Omar Soliman and Nick Friedman already had a successful business. They started hauling away unwanted items for Omar’s mother’s furniture customers and made more than $8,000 the first summer. When they returned to school, Omar’s college had a contest for young entrepreneurs. They called their business “College Hunks Hauling Junk,” wrote up a formal business plan, and won first prize, $10,000. Since then, they had been named among the 30 top entrepreneurs under 30 by Inc. Magazine and their company was listed among the top 30 franchise opportunities by Entrepreneur Magazine.
They were in the Tank for their spin-off business, “College Foxes Packing Boxes,” with young women trained to sort, organize and pack up a houseful of belongings. They had three pretty young women with them as the “foxes.” Daymond was concerned that “those guys in trench coats” would be calling.

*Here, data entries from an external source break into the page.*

Simulation summary

1. BaZnGa (space group Imm2): PBEsol electronic density of states near the Fermi level (within about 0.2 eV) 0.627 states/eV per atom, modulus of rigidity (Hill average) 17.71 GPa, E$_{Hill}$ 44.79 GPa, directionally averaged bare plasma frequency 3.071 eV, ρ × λ (directional average) 22.23 10⁻¹⁶ Ω m², Voigt-Reuss-Hill Poisson ratio ν$_{VRH}$ 0.264
2. LuWO4 (space group Cmmm): r2SCAN electronic density of states near the Fermi level (within about 0.2 eV) 0.421 states/eV per atom, modulus of rigidity (Hill average) 84.21 GPa, E$_{Hill}$ 222.4 GPa, Voigt-Reuss-Hill Poisson ratio ν$_{VRH}$ 0.321, polycrystalline longitudinal sound velocity 5.844 km s⁻¹, isotropic aggregate V$_S$ 3.002 km s⁻¹
3. ZrHf$_2$N (space group Cmmm), +1.2% uniaxial strain along [010]: PBEsol electronic density of states near the Fermi level (within about 0.2 eV) 0.456 states/eV per atom, average Fermi velocity 3.849 10⁵ m/s, strain energy 1.491 meV atom⁻¹, axial stress under uniaxial loading (tensile positive) 2.351 GPa
4. IrMn$_2$B$_2$ (space group Cmmm): r2SCAN+rVV10 electronic density of states near the Fermi level (within about 0.2 eV) 0.404 states/eV per atom, spin polarization P close to the Fermi level 24.96 %, largest local spin magnetic moment μ$_{spin}$ 3.038 Bohr magnetons
5. Al$_6$RhBa (space group P4/mmm): BLYP electronic density of states near the Fermi level (within about 0.2 eV) 0.388 states/eV per atom
6. TaW2Mo5 (space group I4/mmm): LAK electronic density of states near the Fermi level (within about 0.2 eV) 0.428 states/eV per atom
7. Pd$_6$WMg (space group P4/mmm): LAK electronic density of states near the Fermi level (within about 0.2 eV) 0.330 states/eV per atom
8. La$_2$Mg$_3$Ba (space group P4/mmm): HSE06 electronic density of states near the Fermi level (within about 0.2 eV) 0.828 states/eV per atom
9. In$_2$GaAsBi$_2$ (space group Cm): PBEsol+D3(BJ) electronic density of states near the Fermi level (within about 0.2 eV) 0.409 states/eV per atom
10. AlAg$_5$ (space group P4/mmm), +1.5% uniaxial strain along [100]: vdW-DF-C09 electronic density of states near the Fermi level (within about 0.2 eV) 0.272 states/eV per atom, strain energy 0.349 meV atom⁻¹, axial stress under uniaxial loading (tensile positive) 0.555 GPa
11. Os$_2$LaSi$_2$ (space group I4/mmm): PBEsol+SOC electronic density of states near the Fermi level (within about 0.2 eV) 0.508 states/eV per atom
12. MnScAsO (space group P4/nmm), +0.5% biaxial strain in the (001) plane: r2SCAN+rVV10 electronic density of states near the Fermi level (within about 0.2 eV) 0.491 states/eV per atom, spin polarization P close to the Fermi level 23.06 %, largest local spin magnetic moment μ$_{spin}$ 3.398 Bohr magnetons, strain energy 0.342 meV atom⁻¹, average in-plane stress (σ$_{xx}$ + σ$_{yy}$)/2 (tensile > 0) 0.812 GPa
13. GaIn$_2$Zr (space group P4/mmm): LDA electronic density of states near the Fermi level (within about 0.2 eV) 0.403 states/eV per atom, average Fermi velocity 6.471 10⁵ m/s
14. Ba2Zn4AlGaSn2 (space group Amm2): PBEsol (remark: doubtful) electronic density of states near the Fermi level (within about 0.2 eV) 0.378 states/eV per atom
15. YLaSiSe (space group R3m): WC electronic density of states near the Fermi level (within about 0.2 eV) 0.294 states/eV per atom, average Fermi velocity 3.494 10⁵ m/s
16. Ru$_2$YSrSi$_2$ (space group P4mm): r2SCAN+SOC electronic density of states near the Fermi level (within about 0.2 eV) 0.617 states/eV per atom
17. AuNbTi (space group P4/nmm): SCAN electronic density of states near the Fermi level (within about 0.2 eV) 0.881 states/eV per atom
18. ordered Sn$_{0.5}$Ge$_{0.25}$Si$_{0.25}$ (space group Pmm2), at 2 GPa: LDA electronic density of states near the Fermi level (within about 0.2 eV) 0.066 states/eV per atom
19. Pd$_5$CaSi (space group P4/mmm): LDA (VWN) electronic density of states near the Fermi level (within about 0.2 eV) 0.337 states/eV per atom
20. ZrMg (space group P$\bar{3}$m1): TM electronic density of states near the Fermi level (within about 0.2 eV) 0.715 states/eV per atom
21. TaCo2Al (space group Fm-3m), -2.25% biaxial strain in the (001) plane, other dimensions held: r2SCAN+SOC electronic density of states near the Fermi level (within about 0.2 eV) 0.206 states/eV per atom, largest local spin magnetic moment μ$_{spin}$ 1.130 Bohr magnetons, maximum absolute local orbital moment 0.044 Bohr magnetons [expt.: unstrained TaCo2Al (Fm-3m): ordered moment = 0.75 μB (for Co)]
22. HfTiSb (space group I4mm): vdW-DF3-opt2 electronic density of states near the Fermi level (within about 0.2 eV) 1.027 states/eV per atom, average Fermi velocity 2.361 10⁵ m/s
23. SrMgCd5 (space group I-4m2): r2SCAN+D4 electronic density of states near the Fermi level (within about 0.2 eV) 0.292 states/eV per atom
24. Al$_5$W (space group R32), +2.4% uniaxial strain along [1-100]: OFR2 electronic density of states near the Fermi level (within about 0.2 eV) 0.257 states/eV per atom, strain energy 4.744 meV atom⁻¹, axial stress under uniaxial loading (tensile positive) 4.241 GPa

The sticking point for all the sharks was that they were not including Hunks in the deal. Robert offered $250,000 for 50% of Foxes and 10% of Hunks. When they declined, he asked them to come up with a number for both companies. They wanted $1,000,000 for 10%. And that shut down any further discussion.
College Foxes never got off the ground, but there are now more than 150 College Hunks franchises in the US and Canada.
Nick and Omar wrote a book, “Effortless Entrepreneur,” to let other entrepreneurs know what not to do in the Tank. Also, they pop up occasionally on media outlets, such as Fox Business News.
College Foxes Packing Boxes is no longer in business.